I want to see the snowy mountains. My childhood home was near the base of one of the ranges, slopes rising sheer to 12,000 feet on one side of the mountain pass. And to 11,000 feet on the other. And it is that other, Mount San Jacinto, that I stared at for all of my youth. It was a puzzling sight. The peak appeared to be a sort of white triangle, but when I got a closer look in summer camp, it was nothing of the sort. I knew that one intersecting mountain ridge cut off a full view of the other, creating the illusion of something like Mount Fuji. I knew this, and rejected the notion mentally. Somehow, it had to be what it appeared to be. A white-capped conical peak.

As a kid, the drive to Palm Springs was a barren affair. There was virtually nothing between our town and the resort with its palms and golf courses, except desert, literally sand dunes in one stretch. But there was a place where one could pull over, park and gaze straight up at the peak.
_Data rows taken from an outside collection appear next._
Simulation summary

IrRuSi2Sr (I-4m2), platinum incorporated on the ruthenium sublattice, 1 in 5
functional: r²SCAN+SOC
electronic DOS in a window of about ±0.4 eV centered on the Fermi energy: 0.335 states/eV per atom

TiTa2Nb2 (C2/m), (100) surface, 20.0 Å film
functional: DFT (LDA)
electronic DOS in a window of about ±0.2 eV centered on the Fermi energy: 1.454 states/eV per atom

ordered In0.5Ga0.25Al0.25As (P-4m2), neutral vacancy on the indium sublattice, 32-atom cell
functional: DFT-HSE06
remark: doubtful: the run may have ended in a false, metastable or unconverged electronic or spin state
theoretical maximum gap around the Fermi energy: 0.756 eV

Al2N2TaTi3 (P3m1)
functional: rev-vdW-DF2
electronic DOS in a window of about ±0.4 eV centered on the Fermi energy: 0.428 states/eV per atom

Al4Ni5Zr (P4/mmm)
functional: EAM (force field)
mean atomic volume: 13.9 Å³ per atom

A15 Cr3Rh (Pm-3n), iron incorporated on the rhodium sublattice, 1 in 8
functional: TPSS
remark: doubtful
electronic DOS in a window of about ±0.4 eV centered on the Fermi energy: 1.064 states/eV per atom
spin polarisation near the Fermi level: 1.11 %
net spin magnetic moment per cell: 1.175 Bohr magnetons
max. atomic spin moment m_s: 2.559 Bohr magnetons

Ag3InMg2 (Cmmm)
functional: r²SCAN+D3(BJ)+SOC
remark: doubtful: it includes the strain energy of another functional's geometry
ΔH_f: -0.18 eV per atom

C3Ta2Y2 (C2/m), (001) surface plane, 16.3 Å film
functional: SevenNet-0 (machine-learned potential)
E_surf: 1.26 J/m2

SbSiTe2Y4 (P2/m), neutral interstitial silicon, 32-atom cell, from the pure elements
functional: DFT-PBEsol
formation enthalpy: 1.84 eV

Al4Co8Sc3Zr (Pm-3m)
functional: DFT-r2SCAN
electronic DOS in a window of about ±0.4 eV centered on the Fermi energy: 0.452 states/eV per atom
polycrystalline shear modulus in the Voigt-Reuss-Hill approximation: 79.78 GPa
E_VRH: 201.5 GPa
elastic modulus C11: 231.8 GPa
elastic modulus C12: 96.67 GPa
elastic modulus C44: 89.13 GPa

TlAsTe2 (R3m), neutral Cu interstitial, 28-atom cell, from the pure elements
functional: r²SCAN+SOC
remark: doubtful: it includes the strain energy of another functional's geometry
formation enthalpy: 0.45 eV

HfNScZr2 (P2/m), bismuth incorporated on the scandium sublattice, 1 in 6
functional: mBEEF
remark: doubtful: it includes the strain energy of another functional's geometry
substitution energy: -0.22 eV

PdW3 (Pm-3n)
functional: DFT-PBEsol
ΔH_f: 0.17 eV per atom

germanium diselenide (GeSe2) (I-42d), niobium incorporated on the germanium sublattice, 1 in 10
functional: DFT-PBEsol
net spin magnetic moment per cell: 1 Bohr magnetons
max. atomic spin moment m_s: 0.442 Bohr magnetons

PRh4Si (R-3m), chlorine incorporated on the phosphorus sublattice, 1 in 4
functional: DFT-PBEsol
electronic DOS in a window of about ±0.4 eV centered on the Fermi energy: 0.505 states/eV per atom

Hf3Pd4Si4 (Immm), germanium incorporated on the silicon sublattice (next to 6 Hf, 2 Pd and 1 Si), 25% Ge
functional: DFT-r2SCAN
unit cell dimension a: 3.972 Å
b-axis length: 6.777 Å
unit-cell parameter c: 13.13 Å
average distance from the dopant site to its 9 nearest neighbors: 2.761 Å
per-atom volume change ΔV/V_0: 1.278 %

AgAlS2 (P3m1), Bi substituting for S (4-fold site), 12.5% Bi
functional: PBE0
theoretical maximum gap around the Fermi energy: 0.311 eV
theoretical HOMO-LUMO gap: 0.000 eV
measured: undoped AgAlS2 (I-42d): band gap 3.13 eV (single crystal, room-temperature gap)

Cd2Mg3S6Zn (P3m1)
functional: DD-r²SCANH
theoretical maximum gap around the Fermi energy: 3.616 eV
theoretical HOMO-LUMO gap: 3.616 eV

Mg3RuZn8 (P3m1)
functional: r²SCAN+SOC
electronic DOS in a window of about ±0.4 eV centered on the Fermi energy: 0.234 states/eV per atom

BiLa2Pd2 (P4/mbm), neutral bismuth antisite on the lanthanum site, 30-atom cell
functional: DFT-HSE06
electronic DOS in a window of about ±0.4 eV centered on the Fermi energy: 0.455 states/eV per atom

Cl3CsPd (Ibam), gold incorporated on the palladium sublattice, 1 in 8
functional: B3LYP
remark: doubtful
theoretical maximum gap around the Fermi energy: 2.168 eV

Hf5C4N (I4/m), (100) surface, 10.9 Å film
functional: DFT-HSE06
remark: doubtful: it includes the strain energy of another functional's geometry
E_surf: 2.45 J/m2

C2GeInTi4 (P-6m2)
functional: DFT-PBEsol
electronic DOS in a window of about ±0.4 eV centered on the Fermi energy: 0.397 states/eV per atom

ordered PtSe1.4S0.2Te0.4 (P-1), close pair
functional: DFT (LDA)
electronic DOS in a window of about ±0.4 eV centered on the Fermi energy: 0.296 states/eV per atom

Ag3Mg2Sc2 (R-3m), (0001) surface plane, 21.3 Å film
functional: DFT-PBEsol
E_vac − E_F: 3.67 eV

Co3In2O8 (C2/m), (110) surface, 14.8 Å film
functional: DFT-r2SCAN
electronic DOS in a window of about ±0.2 eV centered on the Fermi energy: 0.305 states/eV per atom
spin polarisation near the Fermi level: -92.79 %
max. atomic spin moment m_s: 1.881 Bohr magnetons

Al5Mn (P-62m), (10-10) surface plane, 4.0 Å film
functional: r²SCAN+rVV10
total magnetic moment per atom: 0.58 μB per atom

AlLi2Pt (F-43m), (110) surface plane, 10.6 Å film
functional: v2-sregTM
E_vac − E_F: 3.84 eV

B2Ba2MnO6 (C2/m), (100) surface plane, 12.5 Å film
functional: DFT-r2SCAN
remark: not the ground state
IP: 2.57 eV

Co2IrTi3 (P4/mmm), (101) surface plane, 8.4 Å film
functional: DFT-PBEsol
electronic DOS in a window of about ±0.2 eV centered on the Fermi energy: 0.958 states/eV per atom
spin polarisation near the Fermi level: 19.92 %
max. atomic spin moment m_s: 1.008 Bohr magnetons

RuSb2Sr (P4/nmm), (100) surface plane, 4.4 Å film
functional: DFT-PBEsol
conduction band minimum below the vacuum level: 3.98 eV

Cs2I6Po (Fm-3m)
functional: GAM
theoretical direct band gap: 1.779 eV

At that point, sea level, the mountain rose in one continuous escarpment. Snow Creek Canyon is the technical name of the rockface. Reportedly, very hardy climbers could make it from desert to peak and back in a single day. For some reason, I always dreamed of doing this. I really didn’t care about the climb, just the curious experience of climbing that far. But now at age 72, this quadriplegic can only look and speculate. But I plan to do just that.
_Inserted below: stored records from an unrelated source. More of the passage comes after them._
Simulation summary

* Mo$_{2}$WGeSi$_{5}$ [Cm, monoclinic], uniaxially strained by -2.4% along [010]: WC density of states within about 0.2 eV of the Fermi level 0.099 states/eV per atom
* VTiC$_{2}$ [R-3m, rhombohedral], +2% (11-20) biaxial strain: WC density of states within about 0.2 eV of the Fermi level 0.443 states/eV per atom, mean Fermi velocity 3.873 10⁵ m/s
* SiSn [Cm], -3% uniaxial strain along [010], other dimensions held: PBE density of states within about 0.2 eV of the Fermi level 0.095 states/eV per atom
* NiNbGe$_{2}$Si$_{2}$ [C2, monoclinic]: PBE density of states within about 0.2 eV of the Fermi level 0.692 states/eV per atom
* layered perovskite MoSr$_{2}$O$_{4}$: WC density of states within about 0.2 eV of the Fermi level 0.354 states/eV per atom
* CuAu$_{2}$Co [C2/m, monoclinic]: RPBE density of states within about 0.2 eV of the Fermi level 0.955 states/eV per atom, mean Fermi velocity 2.754 10⁵ m/s, spin polarisation near the Fermi level -71.38 %, shear modulus (Hill average) 34.32 GPa, Young's modulus (Hill average) 95.27 GPa, largest spin moment on one atom 1.861 μB
* RuAl [P-6m2]: LDA density of states within about 0.2 eV of the Fermi level 0.535 states/eV per atom, mean Fermi velocity 6.131 10⁵ m/s
* NiCo [R-3m, rhombohedral]: WC density of states within about 0.2 eV of the Fermi level 1.079 states/eV per atom, mean Fermi velocity 3.483 10⁵ m/s, spin polarisation near the Fermi level -71.26 %, largest spin moment on one atom 1.628 μB [experiment: NiCo (Fm-3m): ordered moment = 1.8 μB (for Co, neutron diffraction)]
* PdAuPb8 [C222], on the lattice of PdAuSn8: PBE (remark: doubtful) density of states within about 0.2 eV of the Fermi level 0.487 states/eV per atom
* Pb2TiTaO6 [P4/mmm]: AM05 density of states within about 0.2 eV of the Fermi level 0.291 states/eV per atom
* Cs$_{4}$Si$_{3}$Se$_{3}$ [Fmm2, orthorhombic], keeping the Cs$_{4}$Si$_{3}$Te$_{3}$ lattice: r2SCAN density of states within about 0.2 eV of the Fermi level 0.305 states/eV per atom
* RuO$_{2}$ [P4$_{2}$/mnm, tetragonal]: r2SCAN density of states within about 0.2 eV of the Fermi level 0.492 states/eV per atom
* Cr3RuCN3 [P3m1]: PBEsol density of states within about 0.2 eV of the Fermi level 0.690 states/eV per atom
* LaCoO2Se [Pmm2], on the lattice of LaCoO2S: LDA+U density of states within about 0.2 eV of the Fermi level 0.410 states/eV per atom
* NiRuGe$_{2}$ [P2$_{1}$, monoclinic]: PBEsol (remark: doubtful) density of states within about 0.2 eV of the Fermi level 0.194 states/eV per atom
* SnAuAg$_{2}$ [P3m1, trigonal], +1% (0001) biaxial strain: RPBE (remark: doubtful) density of states within about 0.2 eV of the Fermi level 0.340 states/eV per atom
* PtTe [R-3m]: r2SCAN+rVV10 density of states within about 0.2 eV of the Fermi level 0.458 states/eV per atom, mean Fermi velocity 8.578 10⁵ m/s
* Mn2Au [I4/mmm]: PBE (remark: not the ground state) density of states within about 0.2 eV of the Fermi level 0.658 states/eV per atom, mean Fermi velocity 4.170 10⁵ m/s, spin polarisation near the Fermi level -8.37 %, largest spin moment on one atom 3.354 μB [experiment: ordered moment = 4 μB (for Mn, roughly, by neutron diffraction, on a powder)]
* CuCoGeSi [Pmc2$_{1}$, orthorhombic], uniaxially strained by +1.2% along [010]: AM05 density of states within about 0.2 eV of the Fermi level 0.320 states/eV per atom, energy relative to the unstrained cell 0.708 meV/atom, uniaxial stress, positive in tension 1.577 GPa
* TaGe [F-43m]: LDA (VWN) density of states within about 0.2 eV of the Fermi level 0.885 states/eV per atom, mean Fermi velocity 3.616 10⁵ m/s
* PbSi$_{3}$C$_{2}$Ge$_{2}$ [Cm, monoclinic], +1% (001) biaxial strain: PBEsol density of states within about 0.2 eV of the Fermi level 0.266 states/eV per atom, energy relative to the unstrained cell 1.853 meV/atom, mean in-plane stress, positive in tension 1.686 GPa
* AlB2 [P6/mmm], +2.25% biaxial strain in the (10-10) plane: WC (remark: doubtful) density of states within about 0.2 eV of the Fermi level 0.132 states/eV per atom
* MgCu2-type Al$_{2}$Sr: r2SCAN density of states within about 0.2 eV of the Fermi level 0.441 states/eV per atom
* SnPt$_{2}$ [P6$_{3}$/mmc, hexagonal], P = 20 GPa: r2SCAN density of states within about 0.2 eV of the Fermi level 0.365 states/eV per atom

Of course there is the opposite possibility, crossing the desert pass, which is all of two miles wide, to drive up the banks of the San Gorgonio River. In Banning speak, this was the wash. A.k.a., the water canyon. The name derives from one boring reality, that the city water supply emanates from the lower slopes of the range. But the astonishing width of the lower canyon always impressed me as a little boy. Clearly water had rushed down this course in the width of a true river, not the meter-wide stream that appeared in the spring. The walls of the canyon were vertical and about 200 feet high. At least on one occasion, in 1938, heavy rains sent a true river this way, flooding out the town and sparking the creation of permanent drainage ditches made of concrete and stone.